We are using and want to be able to use t3.small’s for the bulk of the cluster. Most of our stuff fits in a small memory budget just fine. We have some large render jobs that need 4+ GB of memory though. We are coming from Heroku where we are able to define that just the render service runs on the performance dynos that have plenty of memory available.
I tried setting up a t3.large on the cluster. I manually created a t3.large using one of the existing instances as a template from the AWS console. Convox appears to have picked up the instance. We ran into some challenges:
- Convox doesn’t know anything about it’s memory and displays blanks for most of the stats when you use
convox instances
- Auto scaling is completely broken. When we have the instance in the cluster sometimes the auto scaler will just go crazy and start adding new instances infinitely until it runs into the AWS limit. We had to just turn it off completely but would like to still use it.

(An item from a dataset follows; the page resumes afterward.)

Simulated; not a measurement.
{"formula": "PdAg6Au12", "space_group": "R-3", "property": "relaxed structure and formation energy", "method": {"name": "r²SCAN", "program": "dft", "known_error": "On alloys and other crystals with few anions or none in our tests, it missed measured formation enthalpies by 0.05 eV per atom and volumes by 1.5% on average. Its competing phases and elements may have used any of our builds. Put on one zero, their energies agreed within 0.13 meV per atom in nine of ten, but about one magnetic run in fifty ended in another state."}, "notes": ["A learned potential took the relaxation's first steps, and DFT finished it. No distortion of lower symmetry was looked for, except any that an order of spins or orbitals brings, so the crystal may be unstable against one.", "The values with spin–orbit coupling rest on a further run, with no atom moved. All the others leave it out.", "The hull is built from a list of measured and predicted phases of these elements, in the same method. Most of those were relaxed by a learned potential and then loosely by DFT, which in a few left the potential's cell as it was.", "In our tests the cohesive energies of 22 transition metals missed by 0.4 eV per atom on average, and a compound carries its elements' errors in proportion.", "The states at the Fermi level are averaged over about 0.1 eV.", "A label such as Au1 counts that element's sites, in the structure's order.", "The formation energy is relative to fcc Pd (ferromagnetic in r²SCAN, unlike the real metal; the moments lower that metal by about 10 meV per Pd atom), fcc Ag and fcc Au.", "Our list of phases has no other structure of this formula, so none was compared."], "values": {"formation_energy_eV_per_atom": -0.062, "energy_above_hull_meV_per_atom": 16, "cohesive_energy_eV_per_atom": 3.35, "band_gap_eV": 0.0, "states_at_fermi_level_per_eV_per_atom": 0.28, "unenhanced_sommerfeld_coefficient_mJ_per_K2_per_mol_of_atoms": 0.67, "density_g_per_cm3": 15.76, "volume_Å3_per_atom": 17.29, "magnetic_order": "none", "formation_energy_with_spin_orbit_eV_per_atom": -0.06, "band_gap_with_spin_orbit_eV": 0.0, "states_at_fermi_level_with_spin_orbit_per_eV_per_atom": 0.29, "dimensions_of_bonding": 3, "is_polar": false, "nearest_neighbours_Å": {"Au–Au": 2.87, "Pd–Au": 2.87, "Ag–Ag": 2.88}, "neighbours": {"Pd": "6 Au at 2.87 Å and 6 Ag at 2.90 Å [cuboctahedron]", "Ag": "4 Ag (2 at 2.88 and 2 at 2.90 Å), 7 Au at 2.89 to 2.94 Å and 1 Pd at 2.90 Å [cuboctahedron]", "Au1": "8 Au at 2.87 to 2.94 Å and 4 Ag at 2.89 to 2.93 Å [cuboctahedron]", "Au2": "1 Pd at 2.87 Å, 8 Au at 2.87 to 2.96 Å and 3 Ag (1 at 2.89, 1 at 2.91 and 1 at 2.94 Å) [cuboctahedron]"}, "lowest_mixture_of_other_formulas": [{"formula": "PdAg4Au7", "space_group": "P-1", "share_of_atoms": 0.632, "formation_energy_eV_per_atom": -0.087, "structure_is_from": "Alexandria"}, {"formula": "AgAu3", "space_group": "Pm-3m", "share_of_atoms": 0.281, "formation_energy_eV_per_atom": -0.06, "structure_is_from": "the Materials Project"}, {"formula": "Ag2Au3", "space_group": "P4/m", "share_of_atoms": 0.088, "formation_energy_eV_per_atom": -0.071, "structure_is_from": "OQMD"}], "energy_above_that_mixture_meV_per_atom": 16}, "structure": {"cell": {"a": 12.624, "c": 7.141}, "sites": [["Pd", "3a", 0, 0, 0], ["Ag", "18f", 0.0177, 0.1395, 0.6662], ["Au", "18f", 0.0346, 0.2802, 0.3305], ["Au", "18f", 0.0728, 0.5613, 0.6687]], "relaxed_in": "r²SCAN", "before_relaxation": {"source": "a calculated one from the Alexandria database", "space_group": "R-3", "cell": {"a": 12.775, "c": 7.191}, "sites": [["Pd", "3a", 0, 0, 0], ["Ag", "18f", 0.0176, 0.1396, 0.6666], ["Au", "18f", 0.0347, 0.2804, 0.331], ["Au", "18f", 0.0726, 0.5612, 0.6683]]}}, "notes_on_the_results": {"notes": ["No lower state came from starting with parallel spins."]}, "run_times": {"relaxation_and_ground_state": ["The learned potential PET-MAD, first guess at the structure, which DFT may not use (19 atoms): 18 s on 4 vCPUs (AMD EPYC).", "r²SCAN single point (19 atoms, 28 k-points, spin-polarised): 27 s on 4 vCPUs (Intel Xeon).", "r²SCAN single point, 4 runs (19 atoms): from 16 s (5×5×5 k-mesh, spin-polarised, light settings) to 27 s (256 k-points) on 16 vCPUs (Intel Xeon), summing to 76 s.", "r²SCAN relaxation, 2 runs (19 atoms): 25 s (108 k-points, 6 steps) and 41 s (256 k-points, 4 steps) on 16 vCPUs (Intel Xeon).", "r²SCAN single point with band energies (19 atoms, 175 k-points, bands at 149 k-points): 60 s on 16 vCPUs (Intel Xeon).", "r²SCAN single point with density of states (19 atoms, 4×4×4 k-mesh, 8×8×8 k-mesh for the density of states): 25 s on 16 vCPUs (Intel Xeon).", "r²SCAN+SOC single point with density of states (19 atoms, 4×4×4 k-mesh, 8×8×8 k-mesh for the density of states): 1.9 min on 16 vCPUs (Intel Xeon).", "Together these used 94 vCPU-minutes."]}}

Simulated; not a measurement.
{"formula": "Ca3SeS2", "space_group": "P-3m1", "property": "point defect", "of": {"defect": "N on Se's site"}, "method": {"name": "r²SCAN supercell at one k-point, searched from several starting structures in PBEsol, corrected for its size, and set against HSE06's band edges", "program": "VASP 6.6.1, with our DFT code for the band edges and the permittivity, and pydefect 0.10.1 for the correction", "known_error": "Twenty-four acceptors' levels were 0.26 eV from measured ones on average, and mostly too deep; formation energies were 0.5 eV off for Schottky and Frenkel pairs, nearly all in halides, and a like calculation of neutral oxygen vacancies was 0.8 eV off."}, "notes": ["Charges from +1 to −1 were calculated, in a supercell of 54 atoms whose images lie 12.2 Å apart. There, at one mean-value k-point, away from Γ, VASP relaxed ten defect structures with PBEsol, and then, with r²SCAN, the best at each charge that the defect held. A relaxation stops, often at its first step in the second functional, once it is predicted to gain under 4 meV more in the first or 8 meV in the second, and that gain is counted. One that runs out of steps may have up to 50 meV left. The size correction (after Kumagai and Oba) uses a static permittivity of 10.9 to 11.0 by axis.", "Each charge's spin was chosen at a k-point that splits degenerate levels, and in PBEsol unless another came close there, so a higher one may be the true one. Only the nearest neighbours are listed, so longer bonds may be left out. HSE06 often makes so wide a gap too narrow, by a few tenths of an eV or, in the widest, by over 2 eV, so levels may lie further from one edge or both than is given, and one just inside the true gap may be missed. The edges' error also passes into the formation energies of charged states, and of those with a shallow or localised carrier.", "The remaining notes are on the crystal's structure and ground state.", "The gap in r²SCAN is typically 20 to 30% too narrow, by our tests."], "values": {"host_band_gap_eV": 3.11, "stable_charges": [1, 0, -1], "transition_levels": [{"charges": "+1/0", "above_valence_band_eV": 0.41, "below_conduction_band_eV": 2.7}, {"charges": "0/-1", "above_valence_band_eV": 1.16, "below_conduction_band_eV": 1.95}], "formation_energy_with_fermi_level_at_valence_band_top_eV": {"+1": 1.4, "0": 1.81, "-1": 2.97}, "formation_energy_with_fermi_level_in_mid_gap_eV": 1.42, "growth_for_these_energies": {"favours_the_defect": "most", "chemical_potentials_from_elements_at_0_K_eV": {"N": -1.03, "Se": -3.62}, "in_equilibrium_with": ["the phases into which the crystal would decompose, in its place", "N₂ gas at 1000 K and 1 bar", "solid CaSe from the Materials Project", "solid Ca₆N₂Se₃ (structure by analogy)"]}, "unpaired_electrons": {"+1": 2, "0": 1, "-1": 0}, "capture_of_a_carrier": {"charge_before": 0, "captures": "electron", "zero_phonon_line_eV": 1.95, "relaxation_energy_eV": 0.89, "mean_phonon_energy_meV": 26, "huang_rhys_factor": 35.0, "classical_barrier_to_nonradiative_capture_eV": 0.31, "emission_peak_if_radiative_eV": 1.05, "emission_width_at_300_K_eV": 0.53}}, "structure": {"cell": {"a": 4.083, "c": 10.008}, "sites": [["Ca", "1a", 0, 0, 0], ["Ca", "2d", "1/3", "2/3", 0.3255], ["Se", "1b", 0, 0, 0.5], ["S", "2d", "1/3", "2/3", 0.8372]], "relaxed_in": "r²SCAN", "starting_structure": "a calculated one from the Open Quantum Materials Database"}, "ground_state": {"method": "r²SCAN", "program": "our DFT code", "energy_above_hull_meV_per_atom": 7, "magnetic_order": "none"}, "notes_on_the_results": {"notes": ["Aligned by the mean electrostatic potential, HSE06's valence-band top lies 0.34 eV below r²SCAN's, and its conduction-band bottom 0.21 eV above r²SCAN's, whose gap is 2.56 eV with the supercell's settings. Unless it is said below, a deep level stays put while those edges move, so its depth changes by that edge's shift.", "At a charge of −1, it has 6 Ca at 2.56 Å, where Se had 6 Ca at 2.93 Å. At a charge of 0, with one unpaired electron and 87% of the atoms' spin on one N, it has 6 Ca at 2.70 to 2.79 Å, where Se had 6 Ca at 2.93 Å. At a charge of +1, with two unpaired electrons and 87% of the atoms' spin on one N, it has 6 Ca at 2.90 to 2.97 Å, where Se had 6 Ca at 2.93 Å.", "These energies put the crystal 7 meV per atom above its competing phases of other formulas, which is within the functional's error, so it is taken as level with them, which narrows the chemical potentials' range or fixes them.", "At a charge of 0 the defect can capture an electron from the conduction-band bottom, which frees 1.95 eV. The atoms then move, by 3.2 amu^½ Å in mass-weighted distance, and give 0.89 eV to phonons, so the emission peaks at 1.05 eV. Of that relaxation, 0.23 eV is the correction for the cell's size, mostly for the ions' polarisation beyond it. The motion and its forces are only those within the cell. By the forces that set off that motion, the phonons' mean energy is 26 meV, and so the Huang–Rhys factor is 35. That makes the band 0.36 eV wide at half its height in the cold, and 0.53 eV at 300 K. The two states' parabolas cross 0.31 eV up, which is the classical barrier to capture without light. Any error in HSE06's gap passes into these energies. Stiff modes rule the phonons' mean energy, so the Huang–Rhys factor is a lower bound. In our tests in GaN, this method's emission peaks were 0.15 to 0.9 eV too low.", "N₂ is taken as no richer than at 1000 K and 1 bar, and all else is at 0 K. With the Fermi level less than 0.14 eV below the conduction-band bottom its energy is below zero, so it would form until it had pushed the Fermi level back."]}, "run_times": {"this_property": ["Our DFT code, r²SCAN single point (6 atoms, 72 k-points): 5 s on 4 vCPUs (Intel Xeon).", "Our DFT code, HSE06 single point (6 atoms, 72 k-points): 17 s on 16 vCPUs (AMD EPYC).", "Our DFT code, r²SCAN single point with band energies (6 atoms, 144 k-points, bands at 4 k-points): 5 s on 4 vCPUs (Intel Xeon).", "Our DFT code, r²SCAN DFPT Γ-point phonons, permittivity and Born charges with their ground state (6 atoms, 72 k-points, further k-points of its own for the field's response): 41 s on 4 vCPUs (Intel Xeon).", "pydefect, finite-size charge corrections, 11 runs: 2 to 3 s each on 4 vCPUs, summing to 23 s.", "Its runs, timed or not, include those on the perfect crystal, and any on an element, but not those behind its hull of competing phases."]}}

- We can’t get other services to stay off of the t3.large so that the high memory service always can go on it. We were able to mostly work around this by setting the service’s prop
singleton: true
so that it didn’t try to do rolling deployments. Now most of the time it deletes the service and re-creates it on the same instance during deploys. This doesn’t always work though and causes the deployment to get stuck for hours before it finally rolls back.
My questions are mostly around how to better handle this type of stuff. I didn’t see anything in the docs but it would be nice to be able to:
- Mix and match instance sizes with auto scaling
- Be able to set an affinity to a specific instance size for a service
Does anyone have any suggestions about how to handle high memory services needing to run in the same cluster as services that fit fine into smaller instances? I don’t really want to go to using t3.large’s across the board because it will quadruple my costs for similar performance levels just to get around this one issue.
PS t3.large = 2 CPU x 8GB and t3.small = 2 CPU x 2GB. My render service can go up to 5GB for large projects.